● Task goal: Return, unaltered, every line from the beginning of the material below up to and including the one with "According to DFT-HSE06, the".

● Information given:
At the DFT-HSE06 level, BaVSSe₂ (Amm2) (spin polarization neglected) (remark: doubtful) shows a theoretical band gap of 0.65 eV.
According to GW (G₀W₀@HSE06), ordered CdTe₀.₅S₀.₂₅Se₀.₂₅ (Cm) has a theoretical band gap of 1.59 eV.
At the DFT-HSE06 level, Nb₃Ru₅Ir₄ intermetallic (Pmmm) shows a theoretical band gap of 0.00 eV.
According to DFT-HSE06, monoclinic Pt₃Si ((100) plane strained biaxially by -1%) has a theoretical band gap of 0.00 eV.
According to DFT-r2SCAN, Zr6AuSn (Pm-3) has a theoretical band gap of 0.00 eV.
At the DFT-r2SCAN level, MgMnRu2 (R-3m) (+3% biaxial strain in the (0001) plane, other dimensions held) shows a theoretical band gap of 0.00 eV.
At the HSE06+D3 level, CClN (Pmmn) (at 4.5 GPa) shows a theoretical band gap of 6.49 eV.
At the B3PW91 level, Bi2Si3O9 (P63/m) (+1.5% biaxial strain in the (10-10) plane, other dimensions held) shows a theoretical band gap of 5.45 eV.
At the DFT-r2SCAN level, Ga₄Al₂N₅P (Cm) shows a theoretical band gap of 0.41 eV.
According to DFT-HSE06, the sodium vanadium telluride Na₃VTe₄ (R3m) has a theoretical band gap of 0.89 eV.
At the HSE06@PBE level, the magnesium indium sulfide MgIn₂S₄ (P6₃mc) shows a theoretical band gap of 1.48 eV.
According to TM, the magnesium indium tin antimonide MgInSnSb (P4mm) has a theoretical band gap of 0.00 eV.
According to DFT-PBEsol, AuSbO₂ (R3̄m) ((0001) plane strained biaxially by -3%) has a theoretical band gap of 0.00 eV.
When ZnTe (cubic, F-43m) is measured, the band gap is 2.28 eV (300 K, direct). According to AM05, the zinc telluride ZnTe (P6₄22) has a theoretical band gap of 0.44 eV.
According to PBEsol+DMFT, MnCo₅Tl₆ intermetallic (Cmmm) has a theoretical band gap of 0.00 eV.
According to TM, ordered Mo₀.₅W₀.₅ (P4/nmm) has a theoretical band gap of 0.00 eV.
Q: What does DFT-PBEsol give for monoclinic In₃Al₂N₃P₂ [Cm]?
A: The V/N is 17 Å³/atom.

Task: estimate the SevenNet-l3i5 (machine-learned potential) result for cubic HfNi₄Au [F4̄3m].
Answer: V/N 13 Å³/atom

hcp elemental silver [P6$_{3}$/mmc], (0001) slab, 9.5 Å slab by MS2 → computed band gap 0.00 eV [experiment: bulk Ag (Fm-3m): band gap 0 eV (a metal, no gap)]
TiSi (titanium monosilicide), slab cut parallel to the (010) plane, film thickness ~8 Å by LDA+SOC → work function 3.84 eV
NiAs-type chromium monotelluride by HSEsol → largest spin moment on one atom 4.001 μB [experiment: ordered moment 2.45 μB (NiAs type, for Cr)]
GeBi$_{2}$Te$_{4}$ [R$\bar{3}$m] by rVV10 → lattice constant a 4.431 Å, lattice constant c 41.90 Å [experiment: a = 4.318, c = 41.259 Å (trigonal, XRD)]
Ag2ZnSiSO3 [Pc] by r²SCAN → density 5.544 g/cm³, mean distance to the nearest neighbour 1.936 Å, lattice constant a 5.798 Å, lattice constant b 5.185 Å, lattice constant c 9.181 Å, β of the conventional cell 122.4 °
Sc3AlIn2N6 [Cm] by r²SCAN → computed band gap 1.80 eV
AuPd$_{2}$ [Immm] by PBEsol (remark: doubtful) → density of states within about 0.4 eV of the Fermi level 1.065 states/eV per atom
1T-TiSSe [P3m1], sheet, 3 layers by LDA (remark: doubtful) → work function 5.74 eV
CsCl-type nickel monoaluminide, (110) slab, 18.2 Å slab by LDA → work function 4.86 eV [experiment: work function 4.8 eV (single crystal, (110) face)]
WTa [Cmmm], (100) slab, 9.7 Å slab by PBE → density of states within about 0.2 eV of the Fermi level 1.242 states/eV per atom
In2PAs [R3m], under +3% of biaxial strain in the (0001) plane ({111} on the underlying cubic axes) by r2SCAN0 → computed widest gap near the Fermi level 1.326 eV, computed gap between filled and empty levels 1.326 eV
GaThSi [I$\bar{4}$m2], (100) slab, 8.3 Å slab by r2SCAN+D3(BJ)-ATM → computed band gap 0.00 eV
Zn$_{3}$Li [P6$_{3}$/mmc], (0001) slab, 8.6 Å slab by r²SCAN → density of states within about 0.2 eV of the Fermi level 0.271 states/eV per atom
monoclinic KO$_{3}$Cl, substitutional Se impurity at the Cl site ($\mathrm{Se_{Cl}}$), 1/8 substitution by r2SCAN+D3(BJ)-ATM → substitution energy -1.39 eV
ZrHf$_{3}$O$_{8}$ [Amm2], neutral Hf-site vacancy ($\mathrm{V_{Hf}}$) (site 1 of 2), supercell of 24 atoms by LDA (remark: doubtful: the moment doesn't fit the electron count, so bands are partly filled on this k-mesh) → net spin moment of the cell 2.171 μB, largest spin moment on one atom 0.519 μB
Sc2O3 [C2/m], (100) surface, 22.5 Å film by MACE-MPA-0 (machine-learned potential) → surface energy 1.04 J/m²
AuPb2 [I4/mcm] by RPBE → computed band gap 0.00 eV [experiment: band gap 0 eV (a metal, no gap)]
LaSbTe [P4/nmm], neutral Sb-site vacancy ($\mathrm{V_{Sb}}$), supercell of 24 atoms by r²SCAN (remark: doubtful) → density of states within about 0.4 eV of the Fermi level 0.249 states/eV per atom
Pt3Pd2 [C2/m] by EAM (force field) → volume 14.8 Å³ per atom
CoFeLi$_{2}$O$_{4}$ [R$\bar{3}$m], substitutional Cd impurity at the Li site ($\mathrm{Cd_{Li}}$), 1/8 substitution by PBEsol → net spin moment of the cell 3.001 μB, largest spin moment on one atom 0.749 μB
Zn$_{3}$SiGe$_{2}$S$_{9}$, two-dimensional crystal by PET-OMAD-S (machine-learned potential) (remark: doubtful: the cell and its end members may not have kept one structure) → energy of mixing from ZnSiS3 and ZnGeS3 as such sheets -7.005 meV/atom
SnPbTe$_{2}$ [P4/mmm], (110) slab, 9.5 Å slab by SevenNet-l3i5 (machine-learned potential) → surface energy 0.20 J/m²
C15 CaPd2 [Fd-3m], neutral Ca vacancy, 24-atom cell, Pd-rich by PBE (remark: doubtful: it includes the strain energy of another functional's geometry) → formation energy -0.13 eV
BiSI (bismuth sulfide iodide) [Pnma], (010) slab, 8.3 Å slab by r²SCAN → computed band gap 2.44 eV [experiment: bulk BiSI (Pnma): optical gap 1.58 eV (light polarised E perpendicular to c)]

● Written response:
At the DFT-HSE06 level, BaVSSe₂ (Amm2) (spin polarization neglected) (remark: doubtful) shows a theoretical band gap of 0.65 eV.
According to GW (G₀W₀@HSE06), ordered CdTe₀.₅S₀.₂₅Se₀.₂₅ (Cm) has a theoretical band gap of 1.59 eV.
At the DFT-HSE06 level, Nb₃Ru₅Ir₄ intermetallic (Pmmm) shows a theoretical band gap of 0.00 eV.
According to DFT-HSE06, monoclinic Pt₃Si ((100) plane strained biaxially by -1%) has a theoretical band gap of 0.00 eV.
According to DFT-r2SCAN, Zr6AuSn (Pm-3) has a theoretical band gap of 0.00 eV.
At the DFT-r2SCAN level, MgMnRu2 (R-3m) (+3% biaxial strain in the (0001) plane, other dimensions held) shows a theoretical band gap of 0.00 eV.
At the HSE06+D3 level, CClN (Pmmn) (at 4.5 GPa) shows a theoretical band gap of 6.49 eV.
At the B3PW91 level, Bi2Si3O9 (P63/m) (+1.5% biaxial strain in the (10-10) plane, other dimensions held) shows a theoretical band gap of 5.45 eV.
At the DFT-r2SCAN level, Ga₄Al₂N₅P (Cm) shows a theoretical band gap of 0.41 eV.
According to DFT-HSE06, the sodium vanadium telluride Na₃VTe₄ (R3m) has a theoretical band gap of 0.89 eV.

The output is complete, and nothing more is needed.